**SUPPLIED PASSAGE**
= = =

Spicy Gochujang Marinade

  • 2 Tablespoons of Gochugaru
  • 1 Tablespoon of Gochujang
  • 2 Tablespoons of Soy Sauce
  • 1/2 Tablespoon of Sugar
  • 1 Tablespoon of Honey
  • 1 Tablespoon of Maesil (optional)
  • 1 Tablespoon of Minced Garlic
  • 1 Tablespoon of Sesame Oil
  • 1 Tablespoon of Sesame Seeds
  • Few Shakes of Black Pepper

Garnish (Optional)

  • Few Shakes of Perilla Seeds Powder (optional)


Prep Soondae

  • Bring a pot of water up to boil. Don't take the Soondae out the plastic package. Add it directly into the boiling water. Boil for 5 minutes. Then turn off the heat. Give it another 5 minutes to simply sit in the water and steam. 
  • Carefully take the Soondae out of the package. Let it cool down. Then use a knife and cut into small bite-sized pieces. Sample one - it's ok to eat by itself and a dab of salt. 

Prep Veggies & Make Sauce

  • Julienne your onion and carrot into thin slices. Then roughly dice the piece of cabbage. Roll-up the perilla leaves, tear off its stems and julienne into thin pieces. 
  • Next, take out a mixing bowl and thoroughly mix: Gochugaru (2T), Gochujang (1T), Soy Sauce (2T), Sugar (1/2T), Honey (1T), Maesil (1T), Minced Garlic (1T), Sesame Oil (1T), Sesame Seeds (1T), Black Pepper (few shakes). 

Make Soondae Bokkeum

  • Place frying pan on a medium-high heat. Once its hot, place in some oil. Then add in the cabbage, onions, and carrots. Stir-fry until the cabbage and onions turn soft. It should take about 4-5 minutes. 
  • Once cabbage turns translucent and soft, add in the sundae. Then add in all of the spicy marinade sauce. And reduce your heat to a medium-low (!) Then stir-fry everything and get it nicely coated. After 1-2 minutes, turn off heat. Add on some of the sliced perilla leaves for color. You can also sprinkle-on some perilla seeds powder (if you have it). Give it one final stir and plate. 
  • Garnish with the rest of the sliced perilla leaves on top. Bon Appetit!

= = =

**EXERCISE PROMPT**
From the Soondae Bokkeum recipe, list every ingredient under "Spicy Gochujang Marinade" whose amount is given as exactly 1 tablespoon.

**COLLECTED MATERIAL**
= = =

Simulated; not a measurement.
{"step": "CH3CH* → CH3* + CH*", "face": "Al₃Sc(111)", "about": "Part of a network of reactions for the thermal atomic layer deposition of Al3Sc on itself. The slab was cut from the crystal at rev-vdW-DF2's lattice (a = 4.094 Å), and is 7.3 Å thick, with its lowest 50% of atoms held and Al and Sc outermost. In rev-vdW-DF2 it had the lowest surface energy of 9 endings of 5 low-index faces that aren't polar, each in its smallest cell, at chemical potentials midway between those of the film's equilibria with its two neighbouring solids. In rev-vdW-DF2's tests of this slab with Cl, CO and an adatom, a finer k-mesh than the energies' moved an energy of adsorption by up to 0.03 eV (2.3%), a wider cell (where the site was the same) by 0.04 eV (2.8%), and more held layers by 0.11 eV (7.6%), where the percentages are of those energies' mean size.", "method": "Plane-wave PAW DFT in our DFT code. rev-vdW-DF2 made the structures and vibrations, from starts that learned potentials proposed, and r²SCAN+rVV10, optB88-vdW and RPBE are single points on those structures. optB88-vdW is close kin to rev-vdW-DF2, so their agreement shows little, and RPBE has no dispersion, so it binds large fragments too weakly. A star marks what is adsorbed. Each fragment is alone in its cell on a clean face, where a film that grows is crowded and rough. Energies are electronic, with no zero-point energy unless they say so. The slab is Al48Sc16, with its lowest 32 atoms held, in a cell of 1.16 nm² by 22.5 Å, with a dipole correction. Its k-mesh is 2×2 shifted for structures and 3×3 shifted for energies, which are extrapolated from a Gaussian smearing of 0.2 eV. Each energy had a search for lower electronic states. rev-vdW-DF2's also tested for a magnet, and the other methods have spin only where it found one. Reactants and products are each at their lowest found, and apart, from runs that aren't among those timed here. Atoms count as bonded within 1.22 times the sum of their covalent radii plus 0.1 Å, and hollows of different stacking aren't told apart.", "search": "The learned potential PET-MAD began 18 scans and 40 guesses with the bonds half made, and refined the lowest, which it also tried at 24 other places. Another learned potential climbed from 32 copies of the lowest tops. DFT tried 2 of the lowest paths, and a lower one may exist. Moves between sites and conformers are taken to be faster than the step. One calculator jumped between all these structures, which is the likely cause of any warning on its trajectory's energy.", "known_errors": ["Against 15 barriers of small molecules on Ru, Rh, Ir and NiAl, derived from measurements (three are those of functionals that match molecular beams, one of them RPBE), the mean absolute error was 0.41 eV (46% of the mean size) in rev-vdW-DF2, 0.50 (55%) in r²SCAN+rVV10, 0.35 (39%) in optB88-vdW and 0.16 (18%) in RPBE. On average rev-vdW-DF2 put the 7 from the gas 0.56 eV (77%) too low, the 5 splittings on the surface 0.29 eV (31%) too low and the 3 recombinations 0.28 eV (22%) too high. In rev-vdW-DF2, 29 differences between them of over 0.2 eV (0.87 on average) were 58% off, and 86% had the right sign. So rev-vdW-DF2 missed our pass mark (0.2 eV and 25%, with differences under 50% off and 85% right in sign). RPBE met it. Trends between faces are barely tested. No measured case had a halogen, a precursor or a large ligand, or was on Mo or a silicide.", "A random 162 steps were searched again on PET-MAD alone, about three times as hard and from another seed. In rev-vdW-DF2 its top was over 0.1 eV lower (about 14% of a typical barrier) in 24, and that much higher in 11. Only 10 of the lower ones were converged saddles that lead to the products, and those were at most 0.5 eV lower.", "As a test of the program alone, VASP made r²SCAN+rVV10 single points on the same structures for 83 steps of smaller fragments without spin. Its barriers differed from our DFT code's by a mean 0.003 eV (0.5% of their mean size), and by at most 0.01."], "outcome": "The top is a saddle that was converged on DFT's forces, with a negative curvature along its mode. DFT relaxations from its two sides gave the structures before and after it.", "top_above_the_reactants_eV": {"rev-vdW-DF2": 1.86, "r²SCAN+rVV10": 1.99, "optB88-vdW": 1.76, "RPBE": 1.88, "range": "0.23 eV, 12% of their mean size (0.23 eV without RPBE)"}, "reaction_energy_eV": {"rev-vdW-DF2": 0.57, "r²SCAN+rVV10": 0.49, "optB88-vdW": 0.47, "RPBE": 0.67, "range": "0.20 eV, 36% of their mean size (0.10 eV without RPBE)", "signs": "agree"}, "rates": {"about": "By transition-state theory, at kT/h over the highest in free energy of the top and the two sides, with no tunnelling, diffusion or count of equivalent paths. Where two fragments meet, a constant is per site, and is to be multiplied by both coverages. The adsorbate's atoms vibrate harmonically on a rigid slab, with imaginary modes and those under 50 cm⁻¹ raised to that, which understates the entropy of what is loosely bound.", "°C": [200, 300, 400], "forward": {"rev-vdW-DF2_zero_point_change_to_the_top_eV": -0.15, "rev-vdW-DF2_prefactor_over_the_top_at_300_°C_per_s": "5.4e+13", "log10_rate_constant_per_s": {"rev-vdW-DF2": [-4.6, -1.3, 1.1], "r²SCAN+rVV10": [-6.0, -2.4, 0.1], "optB88-vdW": [-3.6, -0.4, 1.8], "RPBE": [-4.8, -1.4, 0.9], "range": [2.4, 2.0, 1.7], "range_without_RPBE": [2.4, 2.0, 1.7]}}, "backward": {"rev-vdW-DF2_zero_point_change_to_the_top_eV": -0.03, "rev-vdW-DF2_prefactor_over_the_top_at_300_°C_per_s": "2.1e+13", "log10_rate_constant_per_s": {"rev-vdW-DF2": [-0.1, 2.3, 4.0], "r²SCAN+rVV10": [-2.4, 0.4, 2.4], "optB88-vdW": [-0.1, 2.3, 3.9], "RPBE": [0.8, 3.0, 4.6], "range": [3.2, 2.6, 2.2], "range_without_RPBE": [2.3, 1.9, 1.6]}}}, "in_rev-vdW-DF2": {"apart": {"CH3CH*": "C to 2 Al and 1 Sc; C to 1 Sc; H to 1 Sc", "CH3*": "C to 1 Al and 1 Sc; H to 1 Sc", "CH*": "C to 3 Al and 1 Sc"}, "along_the_path": {"before": {"eV_against_the_top_on_the_structures_mesh": -1.81, "parting_C1–C3_Å": 1.53, "bonded": "C to 2 Al and 1 Sc; C to 1 Sc; H to 1 Sc"}, "top": {"eV_against_the_top_on_the_structures_mesh": 0.0, "parting_C1–C3_Å": 2.54, "bonded": "C to 2 Al and 1 Sc; C to 1 Sc"}, "after": {"eV_against_the_top_on_the_structures_mesh": -0.97, "parting_C1–C3_Å": 4.11, "bonded": "C to 3 Al and 1 Sc; C to 1 Al and 1 Sc; H to 1 Sc"}}, "at_the_top": {"bonds_to_the_slab_Å": {"C1–Al(s)": [1.97, 1.98], "C1–Sc(s)": [2.41], "C3–Sc(s)": [2.27]}, "own_bonds_Å": {"C1–H2": 1.1, "C3–H4": 1.12, "C3–H5": 1.1, "C3–H6": 1.1}, "bader_charge_e": -2.04, "bader_charges_e": {"C1": -1.69, "H2": 0.05, "C3": -0.38, "H4": -0.04, "H5": 0.0, "H6": 0.0}, "work_function_eV": {"clean": 4.43, "with_it": 4.41}, "d_band_centre_of_the_bonded_atoms_when_clean_eV": 1.95, "largest_move_of_a_slab_atom_Å": 0.32, "wavenumbers_cm-1": "303i 80 145 145 269 394 450 498 552 767 801 1016 1329 1379 2781 2999 3039 3061", "structure_Å": "C1 0.00 0.00 0.99; H2 -0.28 -0.16 2.04; C3 1.86 1.05 2.37; H4 2.83 1.59 2.29; H5 2.02 0.10 2.90; H6 1.14 1.68 2.90; Sc(s) 1.95 1.11 0.10; Al(s) -0.97 1.34 -0.09; Al(s) 0.68 -1.52 -0.08"}}, "run_times": ["a search for a fragment's poses with the learned potential PET-MAD (70 atoms): 153 s on 16 vCPUs (AMD EPYC).", "a search for a step's saddles with the learned potential PET-MAD (70 atoms): 818 s on 16 vCPUs (AMD EPYC).", "rev-vdW-DF2 search for a saddle and its ends in our DFT code, with the learned potential PET-MAD choosing the steps, 2 runs (70 atoms): 239 to 418 s each on 16 vCPUs (AMD EPYC).", "rev-vdW-DF2 relaxation of a slab in our DFT code (64 atoms): 17 s on 16 vCPUs (AMD EPYC).", "rev-vdW-DF2 single point on a slab in our DFT code, with a search for lower electronic states, 3 runs (64 to 70 atoms): 12 to 119 s each on 16 vCPUs (AMD EPYC).", "r²SCAN+rVV10 single point on a slab in our DFT code, with a search for lower electronic states, 2 runs (64 to 70 atoms): 69 to 106 s each on 16 vCPUs (AMD EPYC).", "optB88-vdW single point on a slab in our DFT code, with a search for lower electronic states, 2 runs (64 to 70 atoms): 29 to 37 s each on 16 vCPUs (AMD EPYC).", "RPBE single point on a slab in our DFT code, with a search for lower electronic states, 2 runs (64 to 70 atoms): 25 to 29 s each on 16 vCPUs (AMD EPYC).", "searches for saddles and their ends with a learned potential, and not DFT (70 atoms): 17 s on one shared H100.", "rev-vdW-DF2 force constants of an adsorbate by finite differences in our DFT code (70 atoms): 521 s on 16 vCPUs (AMD EPYC)."]}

= = =

**COMPLETED TASK**
- Gochujang
- Honey
- Maesil (optional)
- Minced Garlic
- Sesame Oil
- Sesame Seeds